Passage provided:
Start of Block

Joel and Ethan Coen: The brothers grim
Joel and Ethan Coen's last film, 'No Country for Old Men', won four Oscars and was their biggest box-office hit to date - so, James Mottram asks them, why the long faces?
It's 10.30am, the morning after Joel and Ethan Coen's latest film, Burn After Reading, has opened the Venice Film Festival. Carrying huge cups of coffee, the sibling film-makers troop into the appointed hotel room looking like bespectacled hippie academics having bad-hair days. At 53, Joel is the older by three years, and everything about him suggests he is the more senior: he's more sombre than his younger brother, and his beard has more flecks of grey in it; Joel is also taller, with a face more equine and less boyish than Ethan's.
Ethan is dressed in a white shirt and jeans and Joel is wearing much the same, a casual look that belies their terse manner with the press. Cracking open the Coens is a difficult task at the best of times. And this has been a remarkable year for the brothers, who collected Oscars for Best Picture, Director and Adapted Screenplay for their take on Cormac McCarthy's novel No Country for Old Men. A thriller that was violent even by their standards, it also became the most successful film of their 25-year career, taking $160m worldwide. "I think we're surprised if anything of ours hits," grunts Joel, when I ask if this took them aback. "It's good when it works out well," nods Ethan. "It just gives you more freedom and a little credit in the bank in terms of what you're going to do in the future."

End of Block

Aim of the exercise: According to the article on Joel and Ethan Coen, which film of theirs opened the Venice Film Festival?

Supplied records:
Start of Block

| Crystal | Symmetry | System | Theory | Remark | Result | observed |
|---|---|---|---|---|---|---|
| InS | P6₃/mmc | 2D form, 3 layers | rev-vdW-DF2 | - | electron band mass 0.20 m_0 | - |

End of Block
Start of Block

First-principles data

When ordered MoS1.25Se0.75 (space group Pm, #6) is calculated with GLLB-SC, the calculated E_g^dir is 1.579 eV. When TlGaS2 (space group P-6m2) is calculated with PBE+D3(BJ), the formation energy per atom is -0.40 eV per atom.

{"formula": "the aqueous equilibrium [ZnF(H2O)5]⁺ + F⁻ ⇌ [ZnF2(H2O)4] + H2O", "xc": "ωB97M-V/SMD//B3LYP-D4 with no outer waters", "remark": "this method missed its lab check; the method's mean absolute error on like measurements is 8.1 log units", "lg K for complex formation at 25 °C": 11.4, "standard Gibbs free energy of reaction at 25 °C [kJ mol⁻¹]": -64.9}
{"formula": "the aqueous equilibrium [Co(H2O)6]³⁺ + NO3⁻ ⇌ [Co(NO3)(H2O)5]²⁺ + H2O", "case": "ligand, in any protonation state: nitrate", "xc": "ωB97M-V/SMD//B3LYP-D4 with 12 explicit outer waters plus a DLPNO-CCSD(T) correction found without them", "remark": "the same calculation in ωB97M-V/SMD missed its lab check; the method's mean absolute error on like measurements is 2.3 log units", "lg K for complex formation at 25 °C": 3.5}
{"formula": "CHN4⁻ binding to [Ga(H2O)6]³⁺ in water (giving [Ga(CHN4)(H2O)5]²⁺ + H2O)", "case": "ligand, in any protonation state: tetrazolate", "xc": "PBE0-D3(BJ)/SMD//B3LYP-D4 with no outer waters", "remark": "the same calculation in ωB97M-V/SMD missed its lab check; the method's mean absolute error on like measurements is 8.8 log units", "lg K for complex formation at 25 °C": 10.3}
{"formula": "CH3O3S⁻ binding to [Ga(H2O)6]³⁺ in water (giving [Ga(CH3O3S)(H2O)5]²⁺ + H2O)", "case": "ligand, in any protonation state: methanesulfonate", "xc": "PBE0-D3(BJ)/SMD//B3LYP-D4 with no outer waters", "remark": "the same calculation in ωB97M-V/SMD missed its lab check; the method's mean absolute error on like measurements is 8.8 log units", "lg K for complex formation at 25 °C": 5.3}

End of Block
Start of Block

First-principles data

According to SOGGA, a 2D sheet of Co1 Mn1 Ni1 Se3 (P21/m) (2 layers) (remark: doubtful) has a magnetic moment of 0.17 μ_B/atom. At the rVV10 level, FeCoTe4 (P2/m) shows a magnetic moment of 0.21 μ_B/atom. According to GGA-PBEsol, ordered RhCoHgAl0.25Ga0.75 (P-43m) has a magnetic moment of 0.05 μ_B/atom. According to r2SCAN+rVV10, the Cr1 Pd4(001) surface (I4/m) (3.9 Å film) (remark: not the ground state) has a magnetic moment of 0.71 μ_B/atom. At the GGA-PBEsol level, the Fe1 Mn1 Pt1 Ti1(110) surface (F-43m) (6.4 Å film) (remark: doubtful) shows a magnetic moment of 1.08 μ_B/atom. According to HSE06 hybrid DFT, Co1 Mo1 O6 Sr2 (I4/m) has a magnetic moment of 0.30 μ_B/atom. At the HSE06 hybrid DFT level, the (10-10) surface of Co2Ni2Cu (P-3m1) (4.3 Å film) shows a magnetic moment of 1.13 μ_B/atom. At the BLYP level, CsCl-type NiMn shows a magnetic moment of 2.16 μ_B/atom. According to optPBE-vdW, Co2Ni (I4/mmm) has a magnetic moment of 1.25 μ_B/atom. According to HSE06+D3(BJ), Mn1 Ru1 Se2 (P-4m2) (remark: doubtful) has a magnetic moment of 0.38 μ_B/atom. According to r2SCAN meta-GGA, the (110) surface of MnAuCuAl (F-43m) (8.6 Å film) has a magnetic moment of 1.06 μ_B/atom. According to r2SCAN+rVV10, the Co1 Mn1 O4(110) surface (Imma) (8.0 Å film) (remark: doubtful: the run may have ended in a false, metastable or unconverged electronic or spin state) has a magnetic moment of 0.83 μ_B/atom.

End of Block

Exercise result: Burn After Reading opened the Venice Film Festival.